As for the overcloud deployment, it should still use the provisioning network for DHCP, but the mechanism changes slightly between introspection vs provisioning. Here's why:
The introspection process uses ironic-inspector, which sets a dynamic DHCP range using dnsmasq.
The provisioning process uses neutron, which also sets a DHCP range using dnsmasq. However, neutron/dnsmasq maps each node's MAC address to an IP address. This way each node has a permanent IP assignment.
This is also the reason why you have to specify two different DHCP ranges:
- dhcp_start, dhcp_end - sets the provisioning network DHCP range in the director's neutron
- inspection_iprange - sets the DHCP range in ironic-inspector's dnsmasq.conf file
So first thing to do is check that you had a valid dhcp range for dhcp_start and dhcp_end in your undercloud.conf file. Also check that these settings carried over to neutron during the "openstack undercloud install" phase. The following command should show the allocation pool for all your existing subnets:
$ neutron subnet-list
Also, when running a deployment, check if dnsmasq is running:
$ ps -aux | grep dnsmasq
There might be two dnsmasq commands: one that uses /etc/ironic-inspector/dnsmasq.conf for config (ignore this one, it's the ironic-inspection one), and a larger command that uses configs from /var/lib/neutron/dhcp/. Make sure that second one is running during your provisioning process. if not, you might have to check if there a problem with neutron on the undercloud.
Also check that /httpboot/boot.ipxe has a pxe config in it. I remember you had problems with inspector.pxe being empty before, so might be a good idea to check this one as well.
What are the current specs for the nodes? RAM, CPU, and disk?
I ask because the only other thing I think it could be is that the nodes need to have specs that align or exceed the specs defined for each flavor that corresponds with the tags.
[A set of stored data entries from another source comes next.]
Task: estimate the ML-HSE06 result for CsGaP₂ (space group Cmme).
Answer: birefringence 0.520

Q: What does ML-r2SCAN, of the electrons alone, at long wavelengths give for Rb2Zn3S4 (space group Ibam)?
A: The birefringence is 0.131.

Task: estimate the ML-r2SCAN result for Ag2MgSiSe2S2 (space group C2).
Answer: birefringence 0.092

Q: What does ML-HSE06 give for InCo2Cu2TePtO12 (space group P-1)?
A: The birefringence is 0.569.

Task: estimate the ML-r2SCANh, of the electrons alone, at long wavelengths result for Sc₂Al₄O₉ (space group C2/m).
Answer: birefringence 0.047

Task: estimate the ML-HSE06 result for Sr2CeS4 (space group Pbam).
Answer: birefringence 0.171

Q: What does ML-HSE06 give for SrB₅O₇F₃ (space group Cmc2₁)?
A: The birefringence is 0.075.

Q: What does ML-r2SCAN+U and HSE06 give for Fr₃(TeO₃)At (space group P3)?
A: The birefringence is 0.049.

Estimates, from a fitted model

# ML-estimated elastic constant C44 [GPa]; ML-estimated highest optical phonon frequency [wavenumbers]; ML-estimated atomic volume [Å³/atom]; ML-estimated melting temperature [K]; ML-estimated room-temperature thermal conductivity [W/(m K)]
Pt-Mn compound Pt₀.₉₃Mn₀.₀₇ 88 207 15.07 1800 39
NVO₃ 13.6 1511 13.60 570 2.3
Ho-Al-Fe compound HoAl₈.₂Fe₃.₈ 66 407 14.87 1600 16
NaLi0.2Tl0.8SO4 (space group P63) 17.6 1178 14.67 850 0.9
Au-Pd compound Au₀.₀₉Pd₀.₉₁ 79 210 14.95 1700 64
B₂GdNNi₂ 79 910 10.88 1900 22
iron dinitride (FeN₂) 108 953 8.07 1300 47
C0.2475N0.7425Zr 155 557 12.27 3400 62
ML-r2SCAN+rVV10 predicts that a film of cubic ZnSe(110) on tetragonal SrS2(112) (remark: this method failed a lab check) has a work of separation of 0.7 J/m2.
ML-r2SCAN+rVV10 gives Cu4Sm2CdZnO12 [R-3m, No. 166] a K0 of 180 GPa.
ML-DFT-r2SCAN predicts that a neutral Se-site vacancy (V_Se) in Si3Se4 [C2/m, No. 12] (Se-rich) has a ΔEf of 1.6 eV.
ML-DFT-r2SCAN predicts that amorphous Al59Nb41 (at.%) (remark: a learned potential made the glass; the modulus is about 15% above a fully relaxed glass's) has a Young's modulus of 147 GPa.
ML-r2SCAN+rVV10 with HSE06 band edges gives trigonal NiTe2(0001)/zircon-type CaCrO4(110) (remark: this method failed a lab check) a Schottky barrier height for electrons of 0.3 eV.
ML-DFT-r2SCAN gives Cu2FeAlSe4 [I-42m] (at 300 K) a κL (isotopically pure) of 7 W/m·K.
ML-r2SCAN+rVV10 with HSE06 band edges gives monolayer WSSe (S side down) on Ir(111) (remark: this method failed a lab check) a Schottky barrier height for electrons of 0.8 eV.
ML-r2SCAN+rVV10 predicts that amorphous HfO2–Sc2O3 (79.5 mol% HfO2, 20.5 mol% Sc2O3) (remark: a learned potential made the glass) has a density of 7.8 g/cc.
ML-r2SCAN+rVV10 predicts that the (10-1) surface plane of NiGaF7 [P21/c, No. 14] has a valence band maximum below the vacuum level of 9.6 eV.
ML-r2SCAN+rVV10 gives bilayer TeS2 (remark: this method failed a lab check) a work of separation of 0.28 J/m2.
ML-HSE06+SOC predicts that the In0.5625Al0.4375As0.375Sb0.625/InAs heterojunction, strained to InP (001) (remark: this method failed a lab check) has a valence band offset of In0.5625Al0.4375As0.375Sb0.625 with respect to InAs of 0.4 eV.
ML-r2SCAN+rVV10 predicts that Sr5Tl2Zn3In2Hg2 [P3m1, No. 156] has a heat of formation of -0.5 eV atom⁻¹.
ML-r2SCAN+rVV10 gives the (100) surface plane of BWO [P42/mnm, No. 136] an E_surf of 0.6 J/m2.
ML-DFT-r2SCAN gives a neutral Ti vacancy in K4TiO4 [P-421c] (Ti-rich) a ΔEf of 13.0 eV.
an ML model of a dielectric-dependent hybrid+SOC predicts that the PbSnO3/YInO3 heterojunction, strained to SrTiO3 (001) (remark: this method failed a lab check) has a valence band offset of PbSnO3 with respect to YInO3 of 0.4 eV.
ML-DFT-r2SCAN predicts that the (0001) surface plane of Ba3P2S6 [R-3c, No. 167] has a valence band maximum below the vacuum level of 4.8 eV.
Predictions of a model fitted to DFT for real and hypothetical materials

formula & symmetry & system & functional & work function φ [eV] \\
\hline
Mg3HfIr4 & Im-3m & (111) surface & ML-DFT-PBEsol & 4.3 \\
tetragonal Mg$_8$Ag$_4$Bi$_{14}$Pd$_2$Rh & I-4m2 & (112) slab & ML-DFT-r2SCAN & 4.2 \\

Each flavor uses a default 4096MB RAM, 40GB disk and 1 CPU. If the specs for the VM are less than that, the director ignores the node even if tagged.
So if the specs are lower than the flavors, you might have to:
- Bump up the specs for each node
- Reduce the specs for the compute and control flavors (not recommended as it can lead to performance issues)
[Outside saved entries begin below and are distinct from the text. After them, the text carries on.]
GaAs (110) on PbBr2 (100) was studied in ML-r2SCAN+rVV10 (remark: this method failed a lab check), where its work of separation equals 0.44 J/m².

Within ML-r²SCAN, neutral V_Sn in Pd2In3Sn (Pn-3m, #224) (Sn-rich) is found to have a defect formation energy of 1.38 eV.

Zn3Ga2CuNiPd2 (C2/m, #12) was studied in ML-GGA-PBEsol, where its energy of formation equals -0.34 eV/atom.

Within ML-r2SCAN+rVV10 with HSE06 band edges, Os(0001) on LiTaO3(11−20) (lithium niobate structure) is found to have an electron barrier of 1.81 eV.

Within ML-r2SCAN with HSE06 band edges, the AlSb (001)/ZrMo2 interface (remark: this method failed a lab check) is found to have an electron barrier of 0.89 eV.

the Zn0.1875Cd0.125Mg0.6875S0.75Se0.25/Ge0.21875Si0.78125 interface on AlAs(001) was studied in ML-HSE06+SOC (remark: this method failed a lab check), where its electron barrier from the first layer into the second equals -0.52 eV.

Within ML-r2SCAN+rVV10, W5Si3 (110) on TaS2 (0001) (remark: this method failed a lab check) is found to have a work of separation of 1.98 J/m².

Within ML-HSE06+SOC, the In0.3125Ga0.6875As0.5625Sb0.4375/Al0.25In0.75P interface on Si0.125Ge0.875(001) (remark: this method failed a lab check) is found to have a hole barrier from the first layer into the second of 1.22 eV.

Within ML-r2SCAN with HSE06 band edges, the InAlP2 (001)/TaGe2 interface (remark: this method failed a lab check) is found to have an electron barrier of 1.12 eV.

Mo(O2)Br4 (P-1, #2) was studied in ML-r2SCAN+rVV10 (remark: without LO-TO splitting), where its top optical phonon equals 923 cm-1.

Within ML-r²SCAN, Sc16AlIn7N8 (P4/mmm, #123) is found to have a plasma frequency of 2.93 eV.

amorphous Si76Ca12Al12 oxynitride with 47% N was studied in ML-r²SCAN (remark: a learned potential made the glass), where its static dielectric constant equals 7.8.

BiAs7O19 (Pc, #7) was studied in ML-r²SCAN, where its shear modulus equals 61 GPa.

Within ML-r2SCAN+rVV10, AlTiSe3 (P21/m, #11) is found to have a shear modulus of 21.7 GPa.

Within ML-HSE, Se38As27S25Ge10 glass (remark: a learned potential made the glass) is found to have an estimated gap without tail states of 2.49 eV.

Within ML-r2SCAN with HSE06's shift, Zr51Ge34Ga15 glass (remark: a learned potential made the glass; this method failed a lab check) is found to have an estimated Tauc gap of 2.66 eV.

AuCoY2 [P-1] by ML-r2SCAN meta-GGA => Drude plasma frequency 2.1 eV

# Surrogate-model predictions (not calculations)

Calculations on a monoclinic Li6Sn8RhBr24(010) slab [C2/c] with ML-r²SCAN yield an ionization energy of 6.00 eV.
With ML-r²SCAN with hybrid band edges, we obtain for Ge0.6Nb0.4O1.6 on top of MoS2 monolayer (remark: a learned potential made the glass; this method failed a lab check) an electron barrier of 0.95 eV.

Estimates from a network trained on simulations (not first-principles results).

With ML-r2SCAN, we obtain for F2Ga2O4Sn (R3c, No. 161) (at 300 K) an isotopically pure lattice thermal conductivity of 9.1 W/(m K).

Estimates, from a fitted model

Columns: ML-estimated volume per atom [Å³ per atom]; ML-estimated enthalpy of formation from the elements [eV/atom]; ML-estimated thermal conductivity [W/(m K)]
DyCuW2O8 [Pbca], 13.0, -2.39, 2.0
CsCaCdHBr$_4$, 31, -1.58, 0.50
FeC2(SO)2, 16.5, -0.64, 3.3
NaCu(TeO$_4$)F, 12.4, -1.52, 2.9
Rb3PdF7, 18.0, -2.39, 0.9
CuLi$_6$Sn$_4$N$_3$, 15.4, -0.35, 17
Rb$_2$GdGaGe$_4$O$_{12}$, 15.6, -2.29, 1.9
Na2PbO3, 12.9, -1.49, 2.9
YBa$_2$Ni$_3$O$_7$, 13.1, -2.30, 3.3
Bi$_7$Ru$_9$Sb$_8$, 22, -0.10, 3.2
KSrBO$_3$, 14.7, -2.85, 2.1
TePNO$_3$, 15.6, -1.27, 2.6
Cu$_{0.3}$Ni$_{0.7}$BiW$_2$O$_8$, 12.5, -1.84, 1.8
AgNbCl$_6$, 25, -1.23, 0.59
Fe$_3$H, 9.5, 0.00, 23
LiPWO₆, 11.5, -2.39, 3.8
Y$_6$CrP$_3$H$_{18}$S$_6$O$_6$, 12.9, -1.38, 2.1
TeTlPO5, 15.8, -1.71, 1.2
NaAlBeO₃, 10.8, -2.98, 5.0
CdBiSe$_2$Cl, 26, -0.68, 0.62
Eu$_6$NiO$_{12}$, 13.4, -3.00, 3.4
AlAgH4, 11.6, 0.04, 2.3
K$_2$LiBS$_3$, 24, -1.22, 1.2
Sr$_2$La$_{0.0324}$Nd$_{0.0036}$NbAlO$_{6.054}$, 11.9, -3.37, 3.9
Properties predicted by machine learning for real and hypothetical materials (not simulated directly)

With ML-DFT-r2SCAN, we obtain for the (11-23) surface of Y<sub>2</sub>PtCo<sub>3</sub> [R-3m, rhombohedral] a surface energy of 1.6 J/m².
Calculations on the (121) surface of La<sub>2</sub>Pd<sub>3</sub>Si<sub>5</sub> [Ibam, orthorhombic] with ML-DFT-r2SCAN yield a surface energy of 1.2 J/m².
With ML-r2SCAN+rVV10, we obtain for the (110) surface of Y<sub>4</sub>GeSe<sub>3</sub> [Pm-3m, cubic] a surface energy of 1.1 J/m².
Calculations on the (110) surface of Pr<sub>3</sub>BiN [Pm-3m, cubic] with ML-DFT-r2SCAN yield a surface energy of 0.8 J/m².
Estimates, from a fitted model

For each compound: ML-estimated average volume per atom [Å³]; ML-estimated thermal conductivity [W/(m K)]; ML-estimated Debye temperature [kelvin]; ML-estimated incompressibility [gigapascals]
La0.2Nd0.8Te3, 31.0, 20.8, 178, 45.3
Br1 Lu1 Te1, 33.0, 2.00, 156, 24.7
As2 Co4 Er1 (No. 136), 13.91, 5.1, 349, 142
B1 Ba1 N1 S1 (No. 14), 19.94, 2.52, 251, 48.8
As1 Pd1 Te1, 20.8, 16.0, 235, 92
Cd2Ni2OF6, 12.03, 2.36, 352, 107
Cl7 Hg2 Pr1, 27.2, 0.398, 149, 25.1
Tl4GeTe3, 31.1, 0.472, 122, 27.1
TeH$_9$C$_3$S$_2$F$_5$ (No. 14), 12.00, 1.36, 207, 10.4
Ce$_2$Te$_4$H$_2$O$_{10.9}$S$_{0.1}$ (No. 2), 14.87, 1.39, 275, 48.0
Cl1 H6 N1 O3 P6 Se1, 15.09, 1.34, 263, 16.5
Cl9 Cs3 Ga2, 31.8, 0.64, 135, 10.8
SrAg2H2Cl4O (Pbam), 18.78, 0.467, 184, 30.6
Te3W2 (I-43d), 24.9, 3.51, 141, 41.1
Ba2 Ca1 F6, 17.02, 2.76, 329, 62
Ba2Ca3O15Ta4, 13.57, 1.60, 398, 119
Estimates, from a fitted model

GaP4Se8, ML-estimated E_g: 1.57 electron volts (RT)
Fe2Mn3O14Zr3, ML-estimated E_g: 2.04 electron volts (RT)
Compound; Space group; Theory; Constant-volume specific heat (Cv, 298 K) [kJ/(kg K)]
CdAl4As4S; Imm2; ML-r2SCAN+rVV10; 0.402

Estimates from a network trained on simulations for materials that may not exist (not first-principles results):

Q: What does ML-r²SCAN give for Nb2TiSnO6N2 (P-1)?
A: The predicted energy band gap is 2.23 eV.

Q: What does ML-r²SCAN give for Ga2CuAc3 (Cmcm)?
A: The predicted energy band gap is 0.00 eV.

Yep, memory and CPU usage are main factors here. The docs list 8 cores and 16GB RAM minimum for production environments, and for good reason.
I used to test on a very low spec machine (8GB, low spec CPU) and would get race conditions for this particular issue. I'm now testing POCs with 16GB and a decent 4-core CPU and haven't experienced any race conditions. Plus I think they refined the code since OSPd 8 to avoid these types of race conditions.
How did the reboot go? Are both nodes now PXE booting and provisioning?